Reproduce exactly, and only, the lines running from the start of the entries below to the line containing "neighbours: 2.100 Å".

(Items listed in a dataset)

^^^^^^^^

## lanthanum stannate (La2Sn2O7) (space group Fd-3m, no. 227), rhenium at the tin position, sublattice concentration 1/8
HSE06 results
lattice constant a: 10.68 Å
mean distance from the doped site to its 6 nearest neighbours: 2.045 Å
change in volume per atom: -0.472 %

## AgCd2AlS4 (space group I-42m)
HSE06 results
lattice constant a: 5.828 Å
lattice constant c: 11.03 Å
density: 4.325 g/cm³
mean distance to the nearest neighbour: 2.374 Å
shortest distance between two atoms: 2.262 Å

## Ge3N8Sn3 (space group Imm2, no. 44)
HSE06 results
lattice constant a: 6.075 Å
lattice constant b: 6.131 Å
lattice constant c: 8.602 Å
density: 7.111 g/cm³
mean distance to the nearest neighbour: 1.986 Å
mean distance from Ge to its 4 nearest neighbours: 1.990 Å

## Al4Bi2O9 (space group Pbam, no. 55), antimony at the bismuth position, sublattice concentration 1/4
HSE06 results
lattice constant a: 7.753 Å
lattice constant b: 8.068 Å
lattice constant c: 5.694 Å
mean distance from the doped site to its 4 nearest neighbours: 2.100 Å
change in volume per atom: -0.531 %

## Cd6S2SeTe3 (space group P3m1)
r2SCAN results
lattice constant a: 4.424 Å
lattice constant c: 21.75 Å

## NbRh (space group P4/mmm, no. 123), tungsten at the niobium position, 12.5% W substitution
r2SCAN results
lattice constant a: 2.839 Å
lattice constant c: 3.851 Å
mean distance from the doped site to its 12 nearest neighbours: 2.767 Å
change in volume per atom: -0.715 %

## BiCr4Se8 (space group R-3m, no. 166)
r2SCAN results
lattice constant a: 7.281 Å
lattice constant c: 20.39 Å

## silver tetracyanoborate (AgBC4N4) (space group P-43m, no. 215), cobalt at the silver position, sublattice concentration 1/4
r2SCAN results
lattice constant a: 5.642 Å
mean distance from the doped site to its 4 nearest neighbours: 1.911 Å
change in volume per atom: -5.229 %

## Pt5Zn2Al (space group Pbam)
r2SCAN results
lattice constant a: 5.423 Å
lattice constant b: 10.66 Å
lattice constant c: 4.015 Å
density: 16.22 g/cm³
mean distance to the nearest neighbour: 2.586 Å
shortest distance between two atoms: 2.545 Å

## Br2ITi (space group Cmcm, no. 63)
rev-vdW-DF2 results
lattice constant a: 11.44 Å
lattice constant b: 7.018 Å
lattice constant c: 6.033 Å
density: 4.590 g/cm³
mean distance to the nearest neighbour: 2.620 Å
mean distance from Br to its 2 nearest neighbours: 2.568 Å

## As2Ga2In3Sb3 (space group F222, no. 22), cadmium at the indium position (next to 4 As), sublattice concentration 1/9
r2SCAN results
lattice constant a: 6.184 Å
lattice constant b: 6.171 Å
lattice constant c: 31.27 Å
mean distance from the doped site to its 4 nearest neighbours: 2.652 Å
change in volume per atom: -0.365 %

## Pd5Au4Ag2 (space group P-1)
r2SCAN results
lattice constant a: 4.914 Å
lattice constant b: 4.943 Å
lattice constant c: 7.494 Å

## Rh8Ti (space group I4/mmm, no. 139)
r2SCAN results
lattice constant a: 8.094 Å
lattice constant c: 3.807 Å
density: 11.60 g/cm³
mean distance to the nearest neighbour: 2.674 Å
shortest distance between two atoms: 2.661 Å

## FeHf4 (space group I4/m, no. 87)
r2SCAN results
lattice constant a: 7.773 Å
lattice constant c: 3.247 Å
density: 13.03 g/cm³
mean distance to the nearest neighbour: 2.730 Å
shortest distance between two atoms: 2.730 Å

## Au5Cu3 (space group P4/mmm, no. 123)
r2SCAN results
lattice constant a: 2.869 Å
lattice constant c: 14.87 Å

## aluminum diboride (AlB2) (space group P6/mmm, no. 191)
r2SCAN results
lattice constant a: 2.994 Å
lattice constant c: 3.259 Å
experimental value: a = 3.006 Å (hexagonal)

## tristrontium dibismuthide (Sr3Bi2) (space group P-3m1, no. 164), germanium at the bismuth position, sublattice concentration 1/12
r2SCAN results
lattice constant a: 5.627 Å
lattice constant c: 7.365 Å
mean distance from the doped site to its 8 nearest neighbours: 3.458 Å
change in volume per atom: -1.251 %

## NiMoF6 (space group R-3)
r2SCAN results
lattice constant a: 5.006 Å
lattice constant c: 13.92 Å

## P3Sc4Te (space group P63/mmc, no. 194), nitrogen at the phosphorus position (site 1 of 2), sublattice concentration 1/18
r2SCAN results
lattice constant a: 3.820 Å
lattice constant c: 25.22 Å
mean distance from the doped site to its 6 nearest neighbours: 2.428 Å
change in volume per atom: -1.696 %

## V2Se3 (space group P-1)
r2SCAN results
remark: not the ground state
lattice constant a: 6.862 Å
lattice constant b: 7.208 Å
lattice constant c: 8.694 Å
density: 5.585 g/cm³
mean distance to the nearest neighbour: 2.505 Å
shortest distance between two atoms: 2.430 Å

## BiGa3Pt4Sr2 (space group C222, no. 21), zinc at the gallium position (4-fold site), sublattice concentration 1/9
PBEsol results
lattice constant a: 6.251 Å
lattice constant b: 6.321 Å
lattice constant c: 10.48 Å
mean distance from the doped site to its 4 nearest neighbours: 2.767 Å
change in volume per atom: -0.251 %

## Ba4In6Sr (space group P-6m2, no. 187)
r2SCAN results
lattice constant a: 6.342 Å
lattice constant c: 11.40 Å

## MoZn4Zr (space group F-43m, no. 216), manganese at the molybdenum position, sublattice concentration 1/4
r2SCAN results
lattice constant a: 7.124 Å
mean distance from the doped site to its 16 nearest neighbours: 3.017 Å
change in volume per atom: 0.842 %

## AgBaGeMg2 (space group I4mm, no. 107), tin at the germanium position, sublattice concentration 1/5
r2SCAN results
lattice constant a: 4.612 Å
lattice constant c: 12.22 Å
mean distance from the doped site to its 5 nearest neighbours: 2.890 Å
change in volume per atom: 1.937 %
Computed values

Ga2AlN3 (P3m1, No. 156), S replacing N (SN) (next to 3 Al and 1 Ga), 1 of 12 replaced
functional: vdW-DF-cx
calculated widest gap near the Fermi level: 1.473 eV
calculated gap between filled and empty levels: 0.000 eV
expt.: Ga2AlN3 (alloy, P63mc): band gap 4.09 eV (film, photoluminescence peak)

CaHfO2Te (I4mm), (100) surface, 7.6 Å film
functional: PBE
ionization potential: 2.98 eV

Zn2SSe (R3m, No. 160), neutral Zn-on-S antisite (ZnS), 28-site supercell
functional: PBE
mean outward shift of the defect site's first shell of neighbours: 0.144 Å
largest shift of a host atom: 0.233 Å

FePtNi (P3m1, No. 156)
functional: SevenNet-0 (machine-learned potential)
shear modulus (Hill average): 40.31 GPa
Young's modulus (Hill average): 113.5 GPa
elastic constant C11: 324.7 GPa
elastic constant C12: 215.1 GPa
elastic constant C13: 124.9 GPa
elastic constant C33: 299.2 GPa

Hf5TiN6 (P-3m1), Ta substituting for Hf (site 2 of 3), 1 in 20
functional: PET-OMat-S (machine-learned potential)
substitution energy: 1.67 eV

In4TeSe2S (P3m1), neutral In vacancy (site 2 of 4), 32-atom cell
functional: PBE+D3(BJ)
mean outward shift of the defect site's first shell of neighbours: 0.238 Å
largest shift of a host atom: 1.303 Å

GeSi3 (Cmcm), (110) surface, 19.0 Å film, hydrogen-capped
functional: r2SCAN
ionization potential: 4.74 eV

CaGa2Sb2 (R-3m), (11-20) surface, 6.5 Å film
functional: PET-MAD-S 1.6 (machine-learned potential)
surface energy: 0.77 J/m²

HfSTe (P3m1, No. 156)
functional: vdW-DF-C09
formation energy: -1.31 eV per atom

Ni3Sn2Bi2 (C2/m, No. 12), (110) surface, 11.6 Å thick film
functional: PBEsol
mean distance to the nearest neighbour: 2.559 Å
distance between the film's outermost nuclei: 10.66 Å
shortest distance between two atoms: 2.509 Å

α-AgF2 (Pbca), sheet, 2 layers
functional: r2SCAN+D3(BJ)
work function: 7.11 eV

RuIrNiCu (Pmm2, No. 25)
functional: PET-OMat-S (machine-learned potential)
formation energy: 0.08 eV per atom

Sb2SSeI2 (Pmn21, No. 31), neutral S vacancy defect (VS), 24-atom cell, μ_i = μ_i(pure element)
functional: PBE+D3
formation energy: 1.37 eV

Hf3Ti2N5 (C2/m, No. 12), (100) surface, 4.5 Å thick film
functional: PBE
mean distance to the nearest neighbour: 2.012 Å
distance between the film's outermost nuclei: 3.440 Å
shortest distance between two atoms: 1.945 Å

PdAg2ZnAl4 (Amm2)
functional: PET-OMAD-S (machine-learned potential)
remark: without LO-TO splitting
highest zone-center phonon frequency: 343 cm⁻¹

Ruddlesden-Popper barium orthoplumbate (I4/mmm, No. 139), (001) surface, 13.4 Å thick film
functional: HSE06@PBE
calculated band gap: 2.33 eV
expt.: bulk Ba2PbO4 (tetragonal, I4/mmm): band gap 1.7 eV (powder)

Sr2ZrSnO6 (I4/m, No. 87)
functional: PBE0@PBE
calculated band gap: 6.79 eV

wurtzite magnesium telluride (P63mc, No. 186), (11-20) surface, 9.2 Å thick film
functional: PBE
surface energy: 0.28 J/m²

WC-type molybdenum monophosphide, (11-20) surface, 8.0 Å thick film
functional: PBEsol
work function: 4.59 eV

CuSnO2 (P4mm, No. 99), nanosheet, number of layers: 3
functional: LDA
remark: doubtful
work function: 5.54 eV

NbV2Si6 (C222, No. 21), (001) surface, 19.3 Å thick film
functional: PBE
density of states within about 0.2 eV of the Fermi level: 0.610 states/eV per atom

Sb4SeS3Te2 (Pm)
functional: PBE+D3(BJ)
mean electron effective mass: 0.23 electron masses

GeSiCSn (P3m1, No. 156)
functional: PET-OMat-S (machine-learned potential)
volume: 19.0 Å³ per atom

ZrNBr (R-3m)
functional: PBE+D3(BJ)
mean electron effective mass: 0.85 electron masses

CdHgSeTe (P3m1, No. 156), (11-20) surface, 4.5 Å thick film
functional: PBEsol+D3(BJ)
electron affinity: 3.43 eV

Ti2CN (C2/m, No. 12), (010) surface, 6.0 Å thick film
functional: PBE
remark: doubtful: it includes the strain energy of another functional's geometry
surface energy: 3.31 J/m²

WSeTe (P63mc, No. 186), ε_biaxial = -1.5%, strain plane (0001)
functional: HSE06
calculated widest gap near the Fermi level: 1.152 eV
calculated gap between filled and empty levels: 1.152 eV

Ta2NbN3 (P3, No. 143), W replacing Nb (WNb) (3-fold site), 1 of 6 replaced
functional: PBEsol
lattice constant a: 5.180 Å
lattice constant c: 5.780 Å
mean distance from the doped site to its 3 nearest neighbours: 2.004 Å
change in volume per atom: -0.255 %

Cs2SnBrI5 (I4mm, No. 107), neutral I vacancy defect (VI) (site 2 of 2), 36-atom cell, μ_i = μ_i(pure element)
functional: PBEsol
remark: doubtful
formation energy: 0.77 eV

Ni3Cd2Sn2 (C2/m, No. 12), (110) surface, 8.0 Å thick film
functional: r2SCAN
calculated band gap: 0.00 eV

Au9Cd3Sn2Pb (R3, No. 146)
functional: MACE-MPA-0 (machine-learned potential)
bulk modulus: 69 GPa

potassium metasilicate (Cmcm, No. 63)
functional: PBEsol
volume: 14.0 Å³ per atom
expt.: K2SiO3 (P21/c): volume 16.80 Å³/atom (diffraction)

^^^^^^^^

• Solution to this exercise:
## lanthanum stannate (La2Sn2O7) (space group Fd-3m, no. 227), rhenium at the tin position, sublattice concentration 1/8
HSE06 results
lattice constant a: 10.68 Å
mean distance from the doped site to its 6 nearest neighbours: 2.045 Å
change in volume per atom: -0.472 %

## AgCd2AlS4 (space group I-42m)
HSE06 results
lattice constant a: 5.828 Å
lattice constant c: 11.03 Å
density: 4.325 g/cm³
mean distance to the nearest neighbour: 2.374 Å
shortest distance between two atoms: 2.262 Å

## Ge3N8Sn3 (space group Imm2, no. 44)
HSE06 results
lattice constant a: 6.075 Å
lattice constant b: 6.131 Å
lattice constant c: 8.602 Å
density: 7.111 g/cm³
mean distance to the nearest neighbour: 1.986 Å
mean distance from Ge to its 4 nearest neighbours: 1.990 Å

## Al4Bi2O9 (space group Pbam, no. 55), antimony at the bismuth position, sublattice concentration 1/4
HSE06 results
lattice constant a: 7.753 Å
lattice constant b: 8.068 Å
lattice constant c: 5.694 Å
mean distance from the doped site to its 4 nearest neighbours: 2.100 Å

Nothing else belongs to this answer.